A BLDC motor is an AC motor and the speed is controlled by the frequency, ie. the speed with which you go through the commutation steps. More voltage and current and more torque means less angular displacement of the rotor position for a given load.
At higher speeds the induction of the coils prevents the current of each pulse from reaching the maximum steady state value and so current and torque are inversely proportional below the optimum Volts/Hertz ratio. The maximum voltage is fixed by the power supply voltage. As the speed and frequency rise the maximum torque will drop.
As the load is increased the speed will remain constant until maximum torque is exceeded and the rotor will be pulled out of step with the rotating magnetic field. Depending on the load, the motor may run slow or stall completely.
Others will add more and restate this in different ways.


Bill
--------------------
"Why not the best?"
Jimmy Carter

 

[ehat001]

Bill, thanks for the explanation. So the speed of the motor is controlled by the speed in which you run through the 6 commutation steps. Then what or why PWM during the commutation blocks? Is PWM to adjust the torque?
Thanks Again

 

[waross]

To hold the effective Volts/Hertz ratio below optimum at slower speeds. Exceeding the optimum V/Hz ratio increases current and heating while producing no benefit.

Bill
--------------------
"Why not the best?"
Jimmy Carter

 

[benta]

The easiest way to understand a BLDC motor is to picture it as a normal brushed DC motor turned "inside out".
The windings are on the stator instead of the anchor/rotor, and the magnets are in the anchor/rotor.
The electrical characteristics are the same as for a PMDC motor, which means that back EMF is the controlling factor for speed.

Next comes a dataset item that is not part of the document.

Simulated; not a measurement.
{"formula": "Fe3Al2Si4", "space_group": "Cmcm", "property": "a calculation that gave no result", "of": {"calculation": "a search for hops in a learned potential", "settings": {"ion": "Si", "by": "interstitial"}}, "method": {"name": "a search for hops in a learned potential, for the crystal as relaxed in r²SCAN", "program": "UPET 0.3.1, and the DFT code"}, "notes": ["The remaining notes are on the crystal's structure and ground state.", "r²SCAN puts the magnetic metals Cr, Fe and Co too low in energy beside many of their compounds, so one that has been made can seem unstable, most of all where that element is among its competing phases."], "structure": {"cell": {"a": 3.626, "b": 12.121, "c": 9.977}, "sites": [["Fe", "4c", 0, 0.1471, 0.25], ["Fe", "8f", 0, 0.35, 0.1258], ["Al", "8f", 0, 0.4425, 0.6097], ["Si", "4c", 0, 0.7585, 0.25], ["Si", "4c", 0, 0.9539, 0.25], ["Si", "8f", 0, 0.1809, 0.0134]], "relaxed_in": "r²SCAN", "starting_structure": "a measured one from the Crystallography Open Database"}, "ground_state": {"method": "r²SCAN", "program": "dft", "energy_above_hull_meV_per_atom": 26, "magnetic_order": "none"}, "notes_on_the_results": {"notes": ["No barrier is given for interstitial Si, since the search in the learned potential failed to reach the saddle of a hop that may decide the barrier, and a second search, in PET-OMat, gave no sound path either. So DFT had no sound path to calculate. The search ran in the learned potential PET-MAD, in a supercell of 54 atoms that repeats every 8.1 Å, with the crystal's lattice held. The interstitial and its saddles were then relaxed again in a cell of 324 atoms (15.7 Å), whose energies are given. The interstitial can rest in several forms. Form A is a pair of Si atoms 2.31 Å apart that share one Si2 site. Form B, which is 0.45 eV higher, is a pair of Si atoms 3.55 Å apart that share one Si2 site (1 atom of Al has moved 2.1 Å). Energies are counted from the interstitial's lowest form. The interstitial's lowest hops are one from form B to form B, in which 3 atoms move, but not in step, by 4.07, 1.17 and 1.17 Å, with its saddle at 1.24 eV; one from form A to form B, in which 3 atoms move, but not in step, by 2.86, 1.17 and 1.16 Å, at 1.24 eV; one from form B to form B, in which 3 atoms move, but not in step, by 2.59, 1.17 and 1.17 Å, at 1.24 eV; one from form A to form B, in which 3 atoms move, but not in step, by 2.01, 1.17 and 1.16 Å, at 1.24 eV; one from form A to form A, in which 3 atoms move together, by 2.82, 1.16 and 1.16 Å, at 1.24 eV. Of 40 candidate hops, 14 were followed to a saddle. As the potential relaxes them, without DFT, the hops that it followed to a saddle cross the crystal along c at 1.24 eV, which is at best an upper limit. That figure doesn't count as a value. Halfway along, and roughly relaxed by the potential in the smaller cell, 2 hops whose saddles weren't reached lie at 0.26 eV (though its saddle is probably over 0.51) and 0.54 eV. The search broke down there, so that is no result. Their bands had their highest images at 21.80 eV and 30.82 eV when given up, which is no result either. The search was then repeated with PET-OMat as the potential. As the potential relaxes them, without DFT, the hops that it followed to a saddle cross the crystal along c at 0.83 eV, which is at best an upper limit. That figure doesn't count as a value. Halfway along, and roughly relaxed by the potential in the smaller cell, one hop whose saddle wasn't reached lies at 0.07 eV. The search broke down there, so that is no result. Its band had its highest image at 28.43 eV when given up, which is no result either. Every barrier, place, length and energy here, but the perfect crystal's, comes from structures that the learned potential relaxed and DFT didn't. Fixed settings of the search for hops, unless a run says otherwise: BFGS relaxes the defect's forms to 0.015 eV/Å or for 150 steps, whichever comes first. Each hop is first relaxed halfway along, in up to 5 of the roomiest ways past the atoms in between. Only hops that may bear on a barrier, and a few more, get a band, by one of those ways. Another way gets one only if its middle lies below that band's top, so a lower way can be missed. A band starts with 5 to 9 images between its ends, and has springs of 1 eV/Å² and the improved tangent. FIRE moves it to 0.3 eV/Å or for 25 steps, and then, with its top image climbing and looser limits for the others, to 0.04 eV/Å or for 80 steps. A band that passes a resting place is split there. A top image that hasn't settled is then moved on its own, by BFGS. A hop is given up if its ends relax to other places, if over 0.12 eV/Å is left on its top image, or if an atom jumps over 2.2 Å between images. In a larger cell BFGS relaxes each form and saddle to 0.01 eV/Å or for 110 steps, with a saddle kept from moving along its band. Any band still running 120 minutes into the search is stopped, and so is any relaxation at 180 minutes. Within one search, any second potential only recalculates the energies, with no atom moved, and its figures aren't given here."]}, "run_times": {"this_calculation": ["The learned potential PET-MAD, relaxations and nudged elastic bands for an interstitial's hops, then single points of the smaller cell in PET-OMat (55 atoms, at least 14 paths, minima and saddles relaxed again with 325 atoms): 1.8 h on 16 vCPUs (AMD EPYC).", "The learned potential PET-OMat, relaxations and nudged elastic bands for an interstitial's hops, then single points of the smaller cell in PET-MAD (55 atoms, at least 7 paths, minima and saddles relaxed again with 325 atoms): 25 min on 16 vCPUs (Intel Xeon).", "Together these used 35 vCPU-hours."]}}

The big difference is the commutation, which in the BLDC is electronic instead of mechanical.

It is important to understand that for both motors, commutation is controlled purely by the position of the anchor/rotor. For PMDC mechanically, for BLDC usually using Hall sensors (sensorless control is possible, but I'll ignore it here for simplicity).

Now, PWM control: again no difference, if you keep in mind that the PWM frequency has NOTHING to do with the commutation frequency. Picture a three-phase bridge doing the commutation based on the feedback signals from the Hall sensors. Now PWM modulate the supply voltage to the bridge at a completely different, usually much higher frequency. Again, no real difference to the PMDC motor.

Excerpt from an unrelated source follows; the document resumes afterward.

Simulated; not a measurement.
{"formula": "K5US5", "space_group": "C2/m", "property": "magnetic ground state among collinear orders", "method": {"name": "r²SCAN+rVV10", "program": "dft", "known_error": "On compounds of Ce, Yb and the actinides in our tests, it told rightly whether a magnet has a net moment or is an antiferromagnet in 29 of 41, and gave moments to 30 of 43 that have no magnetic order. Its competing phases and elements may have used any of our builds. Put on one zero, their energies agreed within 0.13 meV per atom in nine of ten, but about one magnetic run in fifty ended in another state."}, "notes": ["The moments are spins alone, and a site's is that within a sphere whose radius is about 0.4 of its atom's shortest bond.", "A label such as S2 counts that element's sites, in the structure's order.", "The values with spin–orbit coupling rest on a further run, with no atom moved and the spins started along c. All the others leave it out. A small change in an actinide's spin doesn't show that the coupling matters little.", "A partly filled 5f shell has several states in r²SCAN, and a calculation can end in one that is up to 0.1 eV per atom above the lowest, with another gap and another ranking of the magnetic orders.", "The moments on uranium are the spins alone, without the orbital moment, which opposes the spin and is usually as large or larger. The real moments on uranium, and their order, may be quite different, or they may vanish.", "r²SCAN puts the filled 5f levels of uranium too high and the empty ones too low, so the real gap may be much wider than r²SCAN's.", "With spin–orbit coupling a gap in r²SCAN+rVV10 is usually too narrow, so it needn't be nearer the real one than the gap without."], "caution": "Some of these results are doubtful; see the notes after them.", "structure": {"cell": {"a": 14.337, "b": 5.857, "c": 8.496, "beta": 109.28}, "sites": [["K", "2a", 0, 0, 0], ["K", "4i", 0.3031, 0, 0.1849], ["K", "4i", 0.3251, 0, 0.6546], ["U", "2c", 0, 0, 0.5], ["S", "2d", 0, 0.5, 0.5], ["S", "4i", 0.1324, 0, 0.3549], ["S", "4i", 0.14, 0, 0.7921]], "relaxed_in": "r²SCAN+rVV10", "starting_structure": "a calculated one from the Alexandria database"}, "values": {"magnetic_order": "antiferromagnetic", "kind_of_order_is_decided_in_this_method": true, "net_moment_μB_per_formula_unit": 0.0, "site_moments_μB": {"U": [1.22, -1.22], "S2": [0.05, -0.05], "S3": [0.05, -0.05]}, "with_spin_orbit": {"sizes_of_spin_moments_μB": {"U": 1.12}}, "without_it_on_the_same_k_points": {"sizes_of_spin_moments_μB": {"U": 1.22}}, "list_of_orders": [{"order": "the ground state's order (spins opposed in all of the U–U pairs at 5.86 Å, half at 7.74 Å and all at 8.50 Å)", "energy_meV_per_magnetic_atom": -4.8}, {"order": "spins opposed in all of the U–U pairs at 5.86 Å, half at 7.74 Å and none at 8.50 Å", "energy_meV_per_magnetic_atom": -4.5}, {"order": "spins opposed in none of the U–U pairs at 5.86 Å, none at 7.74 Å and all at 8.50 Å", "energy_meV_per_magnetic_atom": -0.5}, {"order": "spins opposed in none of the U–U pairs at 5.86 Å, all at 7.74 Å and all at 8.50 Å", "energy_meV_per_magnetic_atom": -0.4}, {"order": "parallel spins", "energy_meV_per_magnetic_atom": 0}]}, "ground_state": {"method": "r²SCAN+rVV10", "program": "dft", "energy_above_hull_meV_per_atom": 42}, "notes_on_the_results": {"notes": ["By their coarse meshes of k-points, the list's energies can be several meV off.", "Spins are opposed in all of the U–U pairs at 5.86 Å and in half at 7.74 Å. The spins form alternating (1 1 −1) layers, 4.8 Å apart. The pairs that S bridges at over 140° are U–S–U at 5.86 Å (180°), all opposed.", "This is the lowest state found from seven collinear starts. The list's distances and energies, per U, are from rougher runs with fewer k-points, on the structure relaxed from parallel spins. With the full k-points, and relaxed only where that promised a gain, this state lies 4.8 meV per U below parallel spins. Relaxing this order promised next to no gain, so its structure is the one to which the parallel start relaxed. The list leaves out further states, from −0.3 up."]}}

waross' explanation is a very special use of a BLDC motor. Using a volt/hertz control scheme is possible, but would normally not be called BLDC, but PMSM (permanent magnet synchronous motor). The motor is basically the same, but the control circuit completely different.

Hope this helps,

Benta.

 

[ehat001]

I thought the BEMF was used to "look" at the speed... the voltage of the BEMF is directly proportional to the speed (generator) from that speed (voltage) you adjust accordingly to the required speed by way of commutation...

 

[benta]

You can phrase it in a lot of ways.
Basically, when you apply a voltage to a DC motor, it will accelerate until the back EMF is equal to the applied voltage (minus losses, of course).
This is independent of whether it's PMDC or BLDC motors.

Benta.

 

[cswilson]

The phase of a brushless motor aligned to produce torque when current is pushed into it will have a back EMF voltage on it that is proportional to the motor velocity. Only the difference between this back EMF and the supply voltage (the "headroom") is available to push current into the phase. So if the back EMF is 10V and the supply is 12V, you only have 2V available to overcome the IR drop. In your example of R = 1 ohm, you can only push 2A in at this speed, but if the back EMF were 8V, you would have 4V headroom and could push in 4A. So as your speed increases, you have less capability to produce torque, and you can get to the "no load" speed where you have no headroom to push in current and produce torque.

If your PWM modulated the supply voltage to be on 11/12 of the time, and so produce a time-averaged 11V, this would produce 1A if the back EMF were 10V, but 3A if the back EMF were 8V.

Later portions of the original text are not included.